Check these statements against the baseball game report. For each one, reply yes or no depending on whether the report agrees with it, and quote the deciding words exactly.
1. Latos struck out more batters than he walked.
2. Shin-Soo Choo scored on a single by Todd Frazier.
3. Latos had thrown 91 pitches when he left the game.
BEGIN PASSAGE PROVIDED
"He's on a roll the way he's been pitching lately," Latos said of Wainwright. "I knew I had to match up. It's one of those things where one mistake could cost you the game, especially the way he's been pitching. I just beared down and attacked as much as possible."
Latos gave up five hits and three walks while striking out four, but almost every inning required him to work out of trouble; St. Louis was 1-for-7 with runners in scoring position while he was on the mound and stranded 10 men overall.
Cincinnati jumped out to a one-run lead against Wainwright in the first inning. It began with leadoff hitter Shin-Soo Choo's double near the left-field line and Zack Cozart's sacrifice, which put the runner on third base. Joey Votto's single, lined into right field, scored Choo.
"It was a tough game to lose," said Wainwright, who has a 2.03 ERA after six starts. "Their guy, Latos, threw some tough pitches. Sometimes you have to match up zeros with someone who is throwing great, and tonight I didn't match zeros."
In the fourth inning, Todd Frazier's one-out double off of the right-field wall put runners on second and third base. After being down in a 0-2 count against Wainwright, Xavier Paul worked through an admirable at-bat, fouling off three straight 1-2 pitches before hitting a broken-bat grounder to shortstop that was slow enough to score Jay Bruce.
"It was tough at the plate for me today, but the one thing I did that let me sleep a little easier tonight is that at-bat right there," said Paul, who ended the night 0-for-4. "That run ended up being the deciding run."
Meanwhile, Latos had a runner in scoring position during four of his first five innings but kept escaping with zeros. In the fifth, following back-to-back two-out singles by Matt Carpenter and Matt Holliday, Allen Craig hit a hard grounder to the middle. Second baseman Brandon Phillips knocked it down and lunged, glove outstretched, to the bag for an inning-ending force play that avoided potential damage.
"I was able to make pitches when I needed to, which is a good thing," Latos said. "With Johnny [Cueto] being down, I took it on myself to make sure I go out there as much as I can."
"Mat pitched a great game," Paul said. "Every night he goes out there, we know we have a really good shot of winning as long as we put a couple of runs on the board. That's the type of pitcher that you want facing Wainwright."
The only drag on Latos' evening was his exit for a pinch-hitter in the top of the seventh despite having thrown only 91 pitches. His right hip tightened on him, stemming from his first at-bat, in the second inning.
But Latos, whose scoreless streak is the club high for the season, does not seem concerned.
"It just nagged throughout the whole game," he said. "I pitched four [more] innings and then really pushed myself that last inning. It was real tight. I wasn't able to follow through with my leg on the mound. It should be all right. It actually loosened up."
In the eighth inning, trouble quickly found reliever Jonathan Broxton, who gave up doubles to Craig and Yadier Molina over his first three pitches to allow a run. But he worked out of his jam before Aroldis Chapman notched his sixth save with a perfect ninth inning.
END PASSAGE PROVIDED
BEGIN THE DATA
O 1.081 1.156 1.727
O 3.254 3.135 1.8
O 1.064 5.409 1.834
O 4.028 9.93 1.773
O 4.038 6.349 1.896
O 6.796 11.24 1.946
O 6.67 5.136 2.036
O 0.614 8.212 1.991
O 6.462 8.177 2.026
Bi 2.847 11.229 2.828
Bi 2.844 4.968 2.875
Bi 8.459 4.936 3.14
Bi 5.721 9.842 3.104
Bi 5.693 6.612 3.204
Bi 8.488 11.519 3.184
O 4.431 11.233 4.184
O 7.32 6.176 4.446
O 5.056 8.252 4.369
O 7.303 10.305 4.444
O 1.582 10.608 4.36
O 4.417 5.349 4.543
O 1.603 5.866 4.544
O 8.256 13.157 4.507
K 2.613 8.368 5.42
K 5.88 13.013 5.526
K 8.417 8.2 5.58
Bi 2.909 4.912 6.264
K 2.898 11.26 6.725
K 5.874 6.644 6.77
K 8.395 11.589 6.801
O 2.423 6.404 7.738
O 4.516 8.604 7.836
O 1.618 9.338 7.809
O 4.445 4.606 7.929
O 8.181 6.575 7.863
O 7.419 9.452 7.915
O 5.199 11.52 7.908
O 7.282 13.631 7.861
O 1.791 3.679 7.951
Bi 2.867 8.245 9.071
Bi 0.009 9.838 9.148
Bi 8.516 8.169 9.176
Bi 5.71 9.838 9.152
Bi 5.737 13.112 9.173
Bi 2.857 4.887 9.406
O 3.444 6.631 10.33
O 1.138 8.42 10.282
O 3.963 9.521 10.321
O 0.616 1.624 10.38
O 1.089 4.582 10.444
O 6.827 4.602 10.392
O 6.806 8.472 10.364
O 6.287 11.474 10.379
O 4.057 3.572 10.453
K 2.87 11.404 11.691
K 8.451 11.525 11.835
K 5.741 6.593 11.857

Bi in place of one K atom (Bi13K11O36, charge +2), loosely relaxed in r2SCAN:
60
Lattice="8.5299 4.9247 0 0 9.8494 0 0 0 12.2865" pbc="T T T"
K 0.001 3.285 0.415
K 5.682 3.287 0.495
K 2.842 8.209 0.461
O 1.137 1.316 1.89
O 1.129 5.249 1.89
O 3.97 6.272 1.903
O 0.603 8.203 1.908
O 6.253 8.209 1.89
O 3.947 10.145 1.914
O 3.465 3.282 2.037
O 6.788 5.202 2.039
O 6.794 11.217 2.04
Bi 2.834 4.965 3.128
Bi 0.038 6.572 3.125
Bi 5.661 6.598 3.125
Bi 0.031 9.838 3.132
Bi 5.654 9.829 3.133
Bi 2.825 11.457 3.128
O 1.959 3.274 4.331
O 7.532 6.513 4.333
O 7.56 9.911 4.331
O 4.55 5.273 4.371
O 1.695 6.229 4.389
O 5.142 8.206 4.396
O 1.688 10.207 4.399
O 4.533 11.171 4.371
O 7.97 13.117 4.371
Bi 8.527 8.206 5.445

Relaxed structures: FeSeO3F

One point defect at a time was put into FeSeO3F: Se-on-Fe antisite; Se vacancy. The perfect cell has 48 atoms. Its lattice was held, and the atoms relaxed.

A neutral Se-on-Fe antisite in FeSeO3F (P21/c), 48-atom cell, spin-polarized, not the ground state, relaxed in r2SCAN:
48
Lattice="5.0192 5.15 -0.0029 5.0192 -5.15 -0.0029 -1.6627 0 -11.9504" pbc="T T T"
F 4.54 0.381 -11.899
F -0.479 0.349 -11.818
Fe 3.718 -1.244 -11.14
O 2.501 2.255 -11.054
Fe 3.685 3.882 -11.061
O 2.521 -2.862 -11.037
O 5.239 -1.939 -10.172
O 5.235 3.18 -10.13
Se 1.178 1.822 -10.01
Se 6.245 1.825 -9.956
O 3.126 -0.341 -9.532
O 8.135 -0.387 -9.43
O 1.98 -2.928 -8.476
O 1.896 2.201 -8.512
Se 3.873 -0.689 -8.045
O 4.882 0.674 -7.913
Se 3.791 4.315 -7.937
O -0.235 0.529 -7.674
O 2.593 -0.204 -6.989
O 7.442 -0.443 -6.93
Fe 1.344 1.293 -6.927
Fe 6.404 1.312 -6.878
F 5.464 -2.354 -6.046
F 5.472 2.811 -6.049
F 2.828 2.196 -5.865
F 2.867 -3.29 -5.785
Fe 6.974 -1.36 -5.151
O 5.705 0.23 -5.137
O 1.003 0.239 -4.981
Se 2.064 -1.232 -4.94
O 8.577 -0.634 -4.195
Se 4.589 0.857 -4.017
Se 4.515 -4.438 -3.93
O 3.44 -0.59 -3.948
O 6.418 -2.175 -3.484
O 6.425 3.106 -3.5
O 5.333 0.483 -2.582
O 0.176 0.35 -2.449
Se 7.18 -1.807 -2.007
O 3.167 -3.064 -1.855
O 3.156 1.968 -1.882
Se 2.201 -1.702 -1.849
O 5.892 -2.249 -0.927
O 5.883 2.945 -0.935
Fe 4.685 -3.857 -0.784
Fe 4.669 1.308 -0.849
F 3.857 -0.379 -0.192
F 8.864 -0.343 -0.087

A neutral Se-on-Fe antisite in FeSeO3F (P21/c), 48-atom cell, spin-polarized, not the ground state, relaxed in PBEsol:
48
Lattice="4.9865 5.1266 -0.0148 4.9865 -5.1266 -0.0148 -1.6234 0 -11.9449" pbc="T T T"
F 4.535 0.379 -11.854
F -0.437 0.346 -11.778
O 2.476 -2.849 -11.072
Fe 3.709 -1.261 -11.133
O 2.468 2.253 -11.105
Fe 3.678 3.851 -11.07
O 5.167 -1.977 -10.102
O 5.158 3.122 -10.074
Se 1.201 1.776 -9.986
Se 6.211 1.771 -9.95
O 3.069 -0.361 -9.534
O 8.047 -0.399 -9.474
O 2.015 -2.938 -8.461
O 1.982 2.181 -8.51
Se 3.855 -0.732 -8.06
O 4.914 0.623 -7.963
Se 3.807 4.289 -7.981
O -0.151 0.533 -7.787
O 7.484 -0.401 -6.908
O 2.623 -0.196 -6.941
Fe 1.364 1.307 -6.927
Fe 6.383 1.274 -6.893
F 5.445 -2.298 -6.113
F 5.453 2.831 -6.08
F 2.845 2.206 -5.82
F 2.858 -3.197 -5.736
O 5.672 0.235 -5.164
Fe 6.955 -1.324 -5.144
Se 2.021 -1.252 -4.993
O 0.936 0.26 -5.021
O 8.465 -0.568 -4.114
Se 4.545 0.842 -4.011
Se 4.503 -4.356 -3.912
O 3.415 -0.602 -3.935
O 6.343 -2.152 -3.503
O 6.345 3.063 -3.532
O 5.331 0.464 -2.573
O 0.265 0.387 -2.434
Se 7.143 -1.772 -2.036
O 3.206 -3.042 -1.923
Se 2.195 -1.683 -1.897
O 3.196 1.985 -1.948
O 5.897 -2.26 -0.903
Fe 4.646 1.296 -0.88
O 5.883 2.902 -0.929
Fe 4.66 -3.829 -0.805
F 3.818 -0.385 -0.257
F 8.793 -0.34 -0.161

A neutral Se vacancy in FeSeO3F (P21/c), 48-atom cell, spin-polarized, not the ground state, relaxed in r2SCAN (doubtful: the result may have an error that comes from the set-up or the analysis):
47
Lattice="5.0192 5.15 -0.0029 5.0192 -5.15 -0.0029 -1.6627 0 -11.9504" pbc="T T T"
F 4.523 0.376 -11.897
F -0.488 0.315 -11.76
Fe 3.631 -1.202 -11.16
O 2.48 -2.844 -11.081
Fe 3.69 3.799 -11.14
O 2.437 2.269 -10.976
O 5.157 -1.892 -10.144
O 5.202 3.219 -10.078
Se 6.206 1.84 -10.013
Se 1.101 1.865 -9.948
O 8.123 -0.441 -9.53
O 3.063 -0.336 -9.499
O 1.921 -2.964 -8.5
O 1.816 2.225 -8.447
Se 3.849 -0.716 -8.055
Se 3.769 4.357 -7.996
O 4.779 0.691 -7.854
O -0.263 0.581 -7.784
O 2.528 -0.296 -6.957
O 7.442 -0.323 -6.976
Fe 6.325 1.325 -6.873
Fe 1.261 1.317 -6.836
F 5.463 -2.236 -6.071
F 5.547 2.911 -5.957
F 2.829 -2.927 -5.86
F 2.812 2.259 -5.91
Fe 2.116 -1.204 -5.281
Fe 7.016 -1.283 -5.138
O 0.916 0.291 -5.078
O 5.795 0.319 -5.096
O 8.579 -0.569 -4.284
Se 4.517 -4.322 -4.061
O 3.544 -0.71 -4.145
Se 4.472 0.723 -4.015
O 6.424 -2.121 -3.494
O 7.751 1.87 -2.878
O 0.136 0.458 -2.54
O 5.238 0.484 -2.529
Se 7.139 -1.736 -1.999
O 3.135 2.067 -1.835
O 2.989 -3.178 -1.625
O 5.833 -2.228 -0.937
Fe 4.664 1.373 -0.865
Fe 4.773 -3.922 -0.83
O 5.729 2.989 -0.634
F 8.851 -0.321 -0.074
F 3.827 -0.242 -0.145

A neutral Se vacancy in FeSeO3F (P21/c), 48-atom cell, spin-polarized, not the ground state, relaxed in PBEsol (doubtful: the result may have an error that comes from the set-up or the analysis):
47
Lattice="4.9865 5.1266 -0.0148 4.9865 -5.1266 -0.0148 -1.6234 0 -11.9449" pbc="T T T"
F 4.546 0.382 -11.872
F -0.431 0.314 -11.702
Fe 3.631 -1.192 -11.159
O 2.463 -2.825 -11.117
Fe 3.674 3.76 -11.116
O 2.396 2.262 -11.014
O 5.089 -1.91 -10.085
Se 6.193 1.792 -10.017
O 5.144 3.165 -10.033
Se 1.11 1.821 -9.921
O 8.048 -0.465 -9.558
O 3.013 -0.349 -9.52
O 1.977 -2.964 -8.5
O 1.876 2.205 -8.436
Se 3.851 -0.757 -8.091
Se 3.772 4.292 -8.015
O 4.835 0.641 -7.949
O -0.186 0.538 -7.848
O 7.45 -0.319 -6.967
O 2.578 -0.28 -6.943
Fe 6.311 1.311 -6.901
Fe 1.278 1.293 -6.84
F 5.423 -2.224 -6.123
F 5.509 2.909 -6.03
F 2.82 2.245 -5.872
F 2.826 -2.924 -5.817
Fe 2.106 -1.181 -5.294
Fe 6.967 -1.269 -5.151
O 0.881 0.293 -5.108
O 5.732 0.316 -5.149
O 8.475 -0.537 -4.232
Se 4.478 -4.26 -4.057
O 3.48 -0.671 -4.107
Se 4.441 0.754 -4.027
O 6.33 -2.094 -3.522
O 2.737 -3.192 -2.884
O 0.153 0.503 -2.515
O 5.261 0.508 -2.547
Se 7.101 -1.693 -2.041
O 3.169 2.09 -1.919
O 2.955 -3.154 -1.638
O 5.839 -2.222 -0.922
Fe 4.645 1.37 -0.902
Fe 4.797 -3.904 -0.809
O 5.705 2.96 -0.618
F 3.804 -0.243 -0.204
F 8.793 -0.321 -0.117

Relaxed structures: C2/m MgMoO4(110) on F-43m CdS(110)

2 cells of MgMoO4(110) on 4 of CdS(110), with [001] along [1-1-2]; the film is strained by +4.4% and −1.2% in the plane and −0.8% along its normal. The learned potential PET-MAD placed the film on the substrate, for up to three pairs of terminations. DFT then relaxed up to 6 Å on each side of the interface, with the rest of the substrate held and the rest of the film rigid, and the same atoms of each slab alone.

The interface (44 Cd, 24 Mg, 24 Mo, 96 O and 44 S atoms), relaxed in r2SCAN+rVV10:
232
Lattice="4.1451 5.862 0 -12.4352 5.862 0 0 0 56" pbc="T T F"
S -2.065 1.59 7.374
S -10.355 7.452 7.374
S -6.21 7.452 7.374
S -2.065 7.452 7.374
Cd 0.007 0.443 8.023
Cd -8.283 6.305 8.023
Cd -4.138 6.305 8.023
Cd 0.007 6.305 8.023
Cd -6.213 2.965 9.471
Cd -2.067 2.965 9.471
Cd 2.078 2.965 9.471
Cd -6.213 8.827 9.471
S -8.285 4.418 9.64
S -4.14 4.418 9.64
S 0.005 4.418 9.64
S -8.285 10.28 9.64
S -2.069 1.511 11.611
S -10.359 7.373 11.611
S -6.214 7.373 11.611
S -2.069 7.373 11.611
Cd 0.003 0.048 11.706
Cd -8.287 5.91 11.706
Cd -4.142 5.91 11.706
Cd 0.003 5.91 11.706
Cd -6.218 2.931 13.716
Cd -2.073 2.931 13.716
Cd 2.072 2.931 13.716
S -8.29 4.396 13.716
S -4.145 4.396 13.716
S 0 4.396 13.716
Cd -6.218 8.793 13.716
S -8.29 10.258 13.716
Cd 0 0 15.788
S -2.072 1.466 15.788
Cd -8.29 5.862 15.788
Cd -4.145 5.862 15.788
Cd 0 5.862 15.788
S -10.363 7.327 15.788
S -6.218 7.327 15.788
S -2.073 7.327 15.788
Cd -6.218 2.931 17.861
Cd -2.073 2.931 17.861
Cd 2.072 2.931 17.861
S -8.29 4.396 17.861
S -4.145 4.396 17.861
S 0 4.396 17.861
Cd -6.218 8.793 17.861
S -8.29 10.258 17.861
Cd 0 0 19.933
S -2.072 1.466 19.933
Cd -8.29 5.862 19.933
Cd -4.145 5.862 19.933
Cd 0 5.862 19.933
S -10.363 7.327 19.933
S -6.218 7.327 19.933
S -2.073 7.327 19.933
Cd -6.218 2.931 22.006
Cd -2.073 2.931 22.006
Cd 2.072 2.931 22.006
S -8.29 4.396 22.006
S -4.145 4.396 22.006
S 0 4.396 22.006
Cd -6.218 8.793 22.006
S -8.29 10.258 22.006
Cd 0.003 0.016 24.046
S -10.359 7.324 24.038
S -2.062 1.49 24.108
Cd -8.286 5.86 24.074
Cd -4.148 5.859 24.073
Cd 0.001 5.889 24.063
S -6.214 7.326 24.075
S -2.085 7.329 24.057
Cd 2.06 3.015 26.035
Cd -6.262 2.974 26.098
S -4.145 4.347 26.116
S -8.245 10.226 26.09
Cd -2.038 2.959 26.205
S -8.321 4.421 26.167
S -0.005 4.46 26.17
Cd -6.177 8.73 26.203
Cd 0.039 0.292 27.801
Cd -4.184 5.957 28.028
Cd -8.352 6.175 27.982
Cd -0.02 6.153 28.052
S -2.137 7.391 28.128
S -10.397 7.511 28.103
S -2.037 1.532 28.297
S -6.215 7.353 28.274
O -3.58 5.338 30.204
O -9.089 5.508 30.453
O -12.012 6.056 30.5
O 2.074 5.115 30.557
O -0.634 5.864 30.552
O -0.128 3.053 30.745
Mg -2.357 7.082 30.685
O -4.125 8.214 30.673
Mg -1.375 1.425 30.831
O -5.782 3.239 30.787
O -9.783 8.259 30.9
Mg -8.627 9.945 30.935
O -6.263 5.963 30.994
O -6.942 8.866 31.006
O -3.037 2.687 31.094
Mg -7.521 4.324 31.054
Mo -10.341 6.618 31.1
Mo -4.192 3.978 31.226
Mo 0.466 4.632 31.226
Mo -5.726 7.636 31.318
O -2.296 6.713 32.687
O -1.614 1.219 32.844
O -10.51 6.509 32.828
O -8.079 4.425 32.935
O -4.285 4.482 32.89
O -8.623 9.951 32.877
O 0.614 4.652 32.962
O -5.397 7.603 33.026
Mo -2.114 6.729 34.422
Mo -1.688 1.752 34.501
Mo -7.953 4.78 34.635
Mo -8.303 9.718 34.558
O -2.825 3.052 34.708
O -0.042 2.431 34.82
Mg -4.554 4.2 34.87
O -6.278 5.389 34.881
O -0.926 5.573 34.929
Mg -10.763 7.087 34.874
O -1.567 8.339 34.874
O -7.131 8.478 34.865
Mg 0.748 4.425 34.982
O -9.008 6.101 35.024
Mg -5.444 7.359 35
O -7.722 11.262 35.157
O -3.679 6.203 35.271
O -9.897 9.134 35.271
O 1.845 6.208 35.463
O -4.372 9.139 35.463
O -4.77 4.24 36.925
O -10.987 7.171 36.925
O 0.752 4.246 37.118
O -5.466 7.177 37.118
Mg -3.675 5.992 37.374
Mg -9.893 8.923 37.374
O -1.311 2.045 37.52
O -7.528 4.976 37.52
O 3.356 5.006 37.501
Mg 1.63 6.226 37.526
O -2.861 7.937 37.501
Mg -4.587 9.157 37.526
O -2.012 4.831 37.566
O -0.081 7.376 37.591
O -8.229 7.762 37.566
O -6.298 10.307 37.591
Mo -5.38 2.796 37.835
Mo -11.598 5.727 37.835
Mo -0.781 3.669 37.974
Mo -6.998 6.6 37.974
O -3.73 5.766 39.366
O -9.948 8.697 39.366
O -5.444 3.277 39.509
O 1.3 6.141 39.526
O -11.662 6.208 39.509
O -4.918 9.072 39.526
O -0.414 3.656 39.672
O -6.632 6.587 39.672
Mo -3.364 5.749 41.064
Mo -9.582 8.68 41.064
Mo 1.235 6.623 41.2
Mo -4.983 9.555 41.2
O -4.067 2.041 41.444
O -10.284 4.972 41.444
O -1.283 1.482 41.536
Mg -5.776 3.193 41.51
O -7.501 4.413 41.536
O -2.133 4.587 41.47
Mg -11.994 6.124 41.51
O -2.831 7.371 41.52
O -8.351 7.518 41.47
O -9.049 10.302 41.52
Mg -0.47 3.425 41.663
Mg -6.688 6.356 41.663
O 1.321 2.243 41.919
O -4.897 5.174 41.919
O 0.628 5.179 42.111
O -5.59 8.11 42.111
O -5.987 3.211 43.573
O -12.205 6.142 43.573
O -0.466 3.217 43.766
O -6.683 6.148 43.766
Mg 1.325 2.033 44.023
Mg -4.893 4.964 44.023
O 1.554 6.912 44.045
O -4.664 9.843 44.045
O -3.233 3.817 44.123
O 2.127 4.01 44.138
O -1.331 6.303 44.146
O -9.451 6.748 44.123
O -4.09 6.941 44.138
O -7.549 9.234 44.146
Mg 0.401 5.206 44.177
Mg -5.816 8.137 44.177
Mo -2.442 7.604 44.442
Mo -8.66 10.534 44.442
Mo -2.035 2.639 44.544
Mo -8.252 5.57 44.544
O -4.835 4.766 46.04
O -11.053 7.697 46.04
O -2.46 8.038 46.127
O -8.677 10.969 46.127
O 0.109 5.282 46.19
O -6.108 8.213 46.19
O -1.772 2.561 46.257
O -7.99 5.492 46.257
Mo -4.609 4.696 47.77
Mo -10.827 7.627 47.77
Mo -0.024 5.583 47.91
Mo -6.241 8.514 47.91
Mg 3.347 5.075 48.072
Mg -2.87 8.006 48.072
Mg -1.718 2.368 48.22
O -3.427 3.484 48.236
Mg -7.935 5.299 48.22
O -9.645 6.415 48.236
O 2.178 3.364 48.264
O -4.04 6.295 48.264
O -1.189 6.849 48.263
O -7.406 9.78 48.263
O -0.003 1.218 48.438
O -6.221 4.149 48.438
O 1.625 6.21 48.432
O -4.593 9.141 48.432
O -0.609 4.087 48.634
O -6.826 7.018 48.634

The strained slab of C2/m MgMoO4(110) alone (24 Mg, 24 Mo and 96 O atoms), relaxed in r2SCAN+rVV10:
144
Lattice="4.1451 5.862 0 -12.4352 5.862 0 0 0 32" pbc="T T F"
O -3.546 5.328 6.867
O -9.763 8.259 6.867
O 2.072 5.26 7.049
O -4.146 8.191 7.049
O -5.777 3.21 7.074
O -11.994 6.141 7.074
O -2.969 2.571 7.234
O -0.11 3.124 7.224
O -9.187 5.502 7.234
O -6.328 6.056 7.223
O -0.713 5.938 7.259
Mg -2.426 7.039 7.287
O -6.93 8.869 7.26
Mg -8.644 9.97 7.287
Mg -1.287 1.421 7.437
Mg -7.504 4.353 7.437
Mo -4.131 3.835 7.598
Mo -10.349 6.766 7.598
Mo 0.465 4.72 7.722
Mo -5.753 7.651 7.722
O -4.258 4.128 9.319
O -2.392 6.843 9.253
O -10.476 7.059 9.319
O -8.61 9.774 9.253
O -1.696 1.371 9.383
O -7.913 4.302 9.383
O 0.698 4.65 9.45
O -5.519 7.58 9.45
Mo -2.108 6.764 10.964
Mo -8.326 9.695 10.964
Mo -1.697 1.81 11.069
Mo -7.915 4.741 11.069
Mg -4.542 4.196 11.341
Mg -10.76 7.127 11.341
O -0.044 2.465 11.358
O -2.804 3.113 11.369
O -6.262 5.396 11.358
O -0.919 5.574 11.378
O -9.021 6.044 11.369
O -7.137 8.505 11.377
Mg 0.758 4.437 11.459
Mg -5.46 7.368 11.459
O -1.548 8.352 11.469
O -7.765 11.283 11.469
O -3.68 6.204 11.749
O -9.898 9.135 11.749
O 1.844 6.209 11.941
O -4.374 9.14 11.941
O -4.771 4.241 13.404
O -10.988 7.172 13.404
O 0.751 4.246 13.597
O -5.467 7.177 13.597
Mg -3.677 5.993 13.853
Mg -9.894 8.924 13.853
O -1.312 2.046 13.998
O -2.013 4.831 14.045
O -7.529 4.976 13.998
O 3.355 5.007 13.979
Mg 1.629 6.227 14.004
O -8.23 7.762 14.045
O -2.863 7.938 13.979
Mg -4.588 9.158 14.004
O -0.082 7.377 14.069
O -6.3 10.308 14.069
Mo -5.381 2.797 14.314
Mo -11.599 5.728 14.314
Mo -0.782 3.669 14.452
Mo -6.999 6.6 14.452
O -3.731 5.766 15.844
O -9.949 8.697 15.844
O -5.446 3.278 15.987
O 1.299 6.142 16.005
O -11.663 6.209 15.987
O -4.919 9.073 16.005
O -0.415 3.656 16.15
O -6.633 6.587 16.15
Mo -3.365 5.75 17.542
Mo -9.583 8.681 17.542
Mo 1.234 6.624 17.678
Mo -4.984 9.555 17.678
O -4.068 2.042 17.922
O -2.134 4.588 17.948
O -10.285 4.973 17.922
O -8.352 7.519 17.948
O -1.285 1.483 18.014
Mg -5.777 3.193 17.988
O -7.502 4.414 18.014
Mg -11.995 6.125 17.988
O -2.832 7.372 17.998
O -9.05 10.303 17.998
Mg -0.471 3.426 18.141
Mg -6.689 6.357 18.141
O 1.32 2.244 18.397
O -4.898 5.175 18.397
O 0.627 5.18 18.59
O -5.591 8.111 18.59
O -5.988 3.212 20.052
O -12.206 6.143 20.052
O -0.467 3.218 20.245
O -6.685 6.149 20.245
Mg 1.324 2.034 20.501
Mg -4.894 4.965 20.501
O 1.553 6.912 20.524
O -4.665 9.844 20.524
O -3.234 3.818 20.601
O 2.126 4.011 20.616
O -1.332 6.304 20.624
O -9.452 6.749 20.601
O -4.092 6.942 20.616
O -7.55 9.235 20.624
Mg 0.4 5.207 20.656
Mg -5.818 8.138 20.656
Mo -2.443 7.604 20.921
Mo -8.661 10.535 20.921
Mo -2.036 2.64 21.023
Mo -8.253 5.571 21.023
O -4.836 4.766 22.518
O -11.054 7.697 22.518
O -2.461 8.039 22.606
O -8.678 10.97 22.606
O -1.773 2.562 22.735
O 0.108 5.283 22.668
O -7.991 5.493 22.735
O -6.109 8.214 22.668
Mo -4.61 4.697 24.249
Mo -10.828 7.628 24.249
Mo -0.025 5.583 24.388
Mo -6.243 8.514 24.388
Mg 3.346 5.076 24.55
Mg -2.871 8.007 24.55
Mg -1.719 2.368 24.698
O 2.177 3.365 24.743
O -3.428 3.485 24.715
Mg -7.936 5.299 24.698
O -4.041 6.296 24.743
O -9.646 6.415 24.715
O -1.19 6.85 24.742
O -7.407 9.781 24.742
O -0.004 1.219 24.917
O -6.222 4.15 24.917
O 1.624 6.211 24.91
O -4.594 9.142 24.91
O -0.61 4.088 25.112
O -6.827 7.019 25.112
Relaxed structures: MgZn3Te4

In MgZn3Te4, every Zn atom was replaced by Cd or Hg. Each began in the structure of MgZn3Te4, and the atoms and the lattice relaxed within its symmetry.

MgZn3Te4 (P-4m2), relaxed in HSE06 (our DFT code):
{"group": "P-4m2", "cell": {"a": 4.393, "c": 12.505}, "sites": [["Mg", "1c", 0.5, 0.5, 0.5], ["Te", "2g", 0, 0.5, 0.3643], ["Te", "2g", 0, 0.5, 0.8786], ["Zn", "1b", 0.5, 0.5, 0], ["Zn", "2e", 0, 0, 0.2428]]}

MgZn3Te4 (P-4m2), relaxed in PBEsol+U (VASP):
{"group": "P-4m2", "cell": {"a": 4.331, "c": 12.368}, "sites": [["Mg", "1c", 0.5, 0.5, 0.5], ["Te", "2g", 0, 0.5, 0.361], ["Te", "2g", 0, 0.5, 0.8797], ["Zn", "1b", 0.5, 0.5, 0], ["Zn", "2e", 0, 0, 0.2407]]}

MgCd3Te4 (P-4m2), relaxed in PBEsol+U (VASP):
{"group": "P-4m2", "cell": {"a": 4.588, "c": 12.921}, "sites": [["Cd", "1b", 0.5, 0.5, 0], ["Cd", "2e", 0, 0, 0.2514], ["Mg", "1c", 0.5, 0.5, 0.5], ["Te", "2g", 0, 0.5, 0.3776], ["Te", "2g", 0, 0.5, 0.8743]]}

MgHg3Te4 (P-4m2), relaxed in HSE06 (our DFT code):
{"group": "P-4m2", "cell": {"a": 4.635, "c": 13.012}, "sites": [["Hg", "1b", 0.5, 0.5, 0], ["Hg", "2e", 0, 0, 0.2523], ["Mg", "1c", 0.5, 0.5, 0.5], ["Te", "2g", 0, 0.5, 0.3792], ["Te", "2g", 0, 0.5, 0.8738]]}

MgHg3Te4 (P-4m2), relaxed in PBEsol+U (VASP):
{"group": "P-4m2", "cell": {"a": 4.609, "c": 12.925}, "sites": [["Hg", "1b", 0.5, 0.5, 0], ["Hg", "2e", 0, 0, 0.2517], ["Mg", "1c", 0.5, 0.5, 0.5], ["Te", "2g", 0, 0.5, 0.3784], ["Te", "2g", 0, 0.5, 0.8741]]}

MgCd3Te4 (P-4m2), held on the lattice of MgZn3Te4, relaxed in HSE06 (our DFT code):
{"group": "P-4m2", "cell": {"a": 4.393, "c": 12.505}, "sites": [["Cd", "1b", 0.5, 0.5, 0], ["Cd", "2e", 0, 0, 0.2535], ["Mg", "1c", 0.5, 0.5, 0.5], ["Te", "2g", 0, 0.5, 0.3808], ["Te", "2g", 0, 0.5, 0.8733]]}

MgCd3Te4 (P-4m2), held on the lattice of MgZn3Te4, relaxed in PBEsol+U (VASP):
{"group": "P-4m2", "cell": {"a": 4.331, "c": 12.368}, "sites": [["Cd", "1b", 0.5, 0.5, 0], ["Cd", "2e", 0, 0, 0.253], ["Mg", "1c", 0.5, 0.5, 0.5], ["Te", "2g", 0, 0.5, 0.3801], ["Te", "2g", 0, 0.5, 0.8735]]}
END THE DATA
RESULT FOR THIS TASK.
1. Yes: "three walks while striking out four"
2. No: "Joey Votto's single, lined into right field, scored Choo."
3. Yes: "having thrown only 91 pitches"